EXERCISE DIRECTIONS: In the email about spam sent via a mailing list, what web site name does the writer mention alongside the subject line "Stop hunger by losing weight"?

Here's the email I sent as a result of receiving the spam I wrote about here.

To: books@keplers.com, bookvalet@keplers.com
Subject: Offensive spam sent via your mailing list

I am writing to object to the spam I received via your mailing list last
night, "Stop hunger by losing weight."

I am referring to it as spam because I don't see any notice in the
mailing that the workshop is taking place at Kepler's or that there is
any book associated with the workshop that Kepler's is selling.

I have already removed my name from your mailing list, and I plan to
take my book-buying business elsewhere, unless I receive assurance that
the mailing list will be used in the future only to promote books, and
events sponsored by Kepler's that are clearly labeled as such.

I'm annoyed by the spam and I am also offended by the workshop
description. Following is an explanation why the workshop description is

I am all for mindfulness and have a mindfulness practice myself, and I
am certainly in favor of charitable donations. But the subject line
"Stop hunger by losing weight" and the web site name "Pounds for
Poverty" implies to me that fat people are primarily to blame for world
hunger and poverty.

Fat people do not do any harm to other people by being fat. Studies show
that fat people do not as a group eat more than thin people. Fat people
do not consume other things more than thin people either -- in fact most
fat people are poor. Many fat people are not white and fat-hatred
therefore acts as a socially acceptable form of racism.

And a great many people who think they are too fat are not fat, which
leads to eating disorders such as anorexia and bulemia, which
disproportionately affect teen and young adult women.

There is a moral panic in this country where fat people are wrongly made
into symbols for forms of consumption that *do* harm and waste
resources. Workshop descriptions that associate fatness with
overconsumption encourage this distraction from the real problem, and
encourage prejudice and discrimination against fat people.

INFORMATION SHOWN:
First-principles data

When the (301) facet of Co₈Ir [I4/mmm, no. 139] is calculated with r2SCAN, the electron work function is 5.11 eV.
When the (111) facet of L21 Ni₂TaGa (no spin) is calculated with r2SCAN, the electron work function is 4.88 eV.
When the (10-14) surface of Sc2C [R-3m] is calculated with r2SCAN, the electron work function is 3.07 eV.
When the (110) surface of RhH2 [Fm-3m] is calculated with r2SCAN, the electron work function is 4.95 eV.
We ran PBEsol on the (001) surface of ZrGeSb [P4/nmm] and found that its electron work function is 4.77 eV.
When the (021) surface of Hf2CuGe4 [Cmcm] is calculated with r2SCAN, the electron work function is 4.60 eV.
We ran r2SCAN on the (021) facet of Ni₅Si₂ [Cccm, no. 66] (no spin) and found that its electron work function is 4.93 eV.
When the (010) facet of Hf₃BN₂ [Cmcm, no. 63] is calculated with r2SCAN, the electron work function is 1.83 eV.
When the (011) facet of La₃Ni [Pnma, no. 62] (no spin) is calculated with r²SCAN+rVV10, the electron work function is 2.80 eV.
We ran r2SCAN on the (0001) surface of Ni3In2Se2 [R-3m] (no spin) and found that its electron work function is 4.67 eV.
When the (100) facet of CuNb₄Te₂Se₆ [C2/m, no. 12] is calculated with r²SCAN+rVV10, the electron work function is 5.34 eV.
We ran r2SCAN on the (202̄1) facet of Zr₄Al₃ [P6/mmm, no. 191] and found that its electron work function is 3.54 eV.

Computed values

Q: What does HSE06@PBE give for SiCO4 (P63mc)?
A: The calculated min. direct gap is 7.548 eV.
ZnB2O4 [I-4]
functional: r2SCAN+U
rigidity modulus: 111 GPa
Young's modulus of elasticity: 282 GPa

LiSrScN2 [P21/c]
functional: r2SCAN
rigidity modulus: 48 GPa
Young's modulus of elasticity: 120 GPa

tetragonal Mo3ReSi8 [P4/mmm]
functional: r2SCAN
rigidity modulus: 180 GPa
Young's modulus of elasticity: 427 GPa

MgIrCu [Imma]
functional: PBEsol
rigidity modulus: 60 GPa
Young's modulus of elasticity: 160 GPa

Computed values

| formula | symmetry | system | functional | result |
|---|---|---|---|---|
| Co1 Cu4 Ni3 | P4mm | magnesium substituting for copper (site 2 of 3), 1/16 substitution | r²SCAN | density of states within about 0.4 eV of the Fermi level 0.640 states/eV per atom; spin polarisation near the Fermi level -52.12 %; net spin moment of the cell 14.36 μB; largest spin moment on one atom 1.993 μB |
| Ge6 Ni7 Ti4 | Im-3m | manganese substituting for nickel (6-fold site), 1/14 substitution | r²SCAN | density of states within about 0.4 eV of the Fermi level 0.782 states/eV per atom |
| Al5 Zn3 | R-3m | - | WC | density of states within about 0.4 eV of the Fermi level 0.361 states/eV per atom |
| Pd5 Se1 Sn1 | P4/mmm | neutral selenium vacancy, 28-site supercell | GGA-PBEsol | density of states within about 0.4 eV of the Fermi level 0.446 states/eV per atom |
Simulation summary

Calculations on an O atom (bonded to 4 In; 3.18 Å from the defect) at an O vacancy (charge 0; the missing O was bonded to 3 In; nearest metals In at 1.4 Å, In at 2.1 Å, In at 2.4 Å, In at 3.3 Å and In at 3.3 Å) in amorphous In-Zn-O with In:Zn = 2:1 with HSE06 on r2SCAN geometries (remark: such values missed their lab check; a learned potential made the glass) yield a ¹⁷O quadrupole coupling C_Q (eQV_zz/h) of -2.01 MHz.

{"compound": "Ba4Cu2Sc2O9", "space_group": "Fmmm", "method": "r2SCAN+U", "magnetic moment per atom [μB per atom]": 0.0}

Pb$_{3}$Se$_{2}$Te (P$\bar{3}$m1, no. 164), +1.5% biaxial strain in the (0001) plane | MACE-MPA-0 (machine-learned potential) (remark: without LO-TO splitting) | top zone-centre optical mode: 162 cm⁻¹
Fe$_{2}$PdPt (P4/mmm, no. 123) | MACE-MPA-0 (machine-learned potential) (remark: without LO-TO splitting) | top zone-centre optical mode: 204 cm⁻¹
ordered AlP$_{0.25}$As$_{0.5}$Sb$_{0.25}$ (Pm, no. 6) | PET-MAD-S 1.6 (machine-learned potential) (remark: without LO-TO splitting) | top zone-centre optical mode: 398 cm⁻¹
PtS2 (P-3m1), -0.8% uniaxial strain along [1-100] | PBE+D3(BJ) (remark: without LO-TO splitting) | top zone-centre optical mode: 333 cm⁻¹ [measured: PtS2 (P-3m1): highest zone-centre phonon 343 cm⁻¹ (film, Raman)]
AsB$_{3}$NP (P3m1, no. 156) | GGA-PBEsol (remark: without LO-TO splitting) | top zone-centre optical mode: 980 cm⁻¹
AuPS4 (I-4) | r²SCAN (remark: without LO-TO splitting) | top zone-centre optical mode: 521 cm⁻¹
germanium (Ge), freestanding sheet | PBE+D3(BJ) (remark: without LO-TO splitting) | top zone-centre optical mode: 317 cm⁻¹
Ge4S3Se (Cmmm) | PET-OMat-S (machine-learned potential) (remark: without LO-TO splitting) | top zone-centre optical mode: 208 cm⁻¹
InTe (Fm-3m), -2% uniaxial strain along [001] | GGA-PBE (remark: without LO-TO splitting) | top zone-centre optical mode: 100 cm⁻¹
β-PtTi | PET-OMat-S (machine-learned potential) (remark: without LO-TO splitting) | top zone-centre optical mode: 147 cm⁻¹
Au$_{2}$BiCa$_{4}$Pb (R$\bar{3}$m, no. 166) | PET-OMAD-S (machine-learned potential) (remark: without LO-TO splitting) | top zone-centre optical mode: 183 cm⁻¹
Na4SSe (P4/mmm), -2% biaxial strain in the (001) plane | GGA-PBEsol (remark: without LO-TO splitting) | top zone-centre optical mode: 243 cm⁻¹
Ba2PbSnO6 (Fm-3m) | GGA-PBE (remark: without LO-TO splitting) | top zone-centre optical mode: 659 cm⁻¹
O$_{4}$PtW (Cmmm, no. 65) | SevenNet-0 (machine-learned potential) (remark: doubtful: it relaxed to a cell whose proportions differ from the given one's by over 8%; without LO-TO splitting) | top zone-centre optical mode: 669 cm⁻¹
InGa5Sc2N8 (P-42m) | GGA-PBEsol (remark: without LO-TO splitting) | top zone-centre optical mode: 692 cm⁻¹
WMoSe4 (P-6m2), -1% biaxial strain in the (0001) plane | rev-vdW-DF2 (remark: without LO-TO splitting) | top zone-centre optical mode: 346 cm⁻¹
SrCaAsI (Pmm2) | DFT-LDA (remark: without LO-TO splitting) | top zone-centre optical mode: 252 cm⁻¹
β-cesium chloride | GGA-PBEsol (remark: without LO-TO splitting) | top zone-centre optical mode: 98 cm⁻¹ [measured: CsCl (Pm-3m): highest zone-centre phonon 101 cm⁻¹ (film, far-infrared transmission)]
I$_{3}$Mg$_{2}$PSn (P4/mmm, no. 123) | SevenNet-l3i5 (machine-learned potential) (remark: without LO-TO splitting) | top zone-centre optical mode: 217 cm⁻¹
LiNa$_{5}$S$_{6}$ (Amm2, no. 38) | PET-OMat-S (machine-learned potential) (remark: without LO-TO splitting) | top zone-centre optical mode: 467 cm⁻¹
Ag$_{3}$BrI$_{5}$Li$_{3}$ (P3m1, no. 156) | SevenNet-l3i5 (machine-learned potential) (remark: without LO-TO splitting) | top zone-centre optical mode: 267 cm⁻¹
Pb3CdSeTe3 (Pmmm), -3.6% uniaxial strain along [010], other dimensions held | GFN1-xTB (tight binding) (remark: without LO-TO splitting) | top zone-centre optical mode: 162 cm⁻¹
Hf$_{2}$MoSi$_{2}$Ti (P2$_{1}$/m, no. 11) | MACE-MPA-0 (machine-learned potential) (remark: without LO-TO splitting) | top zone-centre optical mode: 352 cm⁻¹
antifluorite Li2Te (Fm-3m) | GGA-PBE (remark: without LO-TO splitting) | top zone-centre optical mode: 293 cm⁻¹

RESULT: "Pounds for Poverty"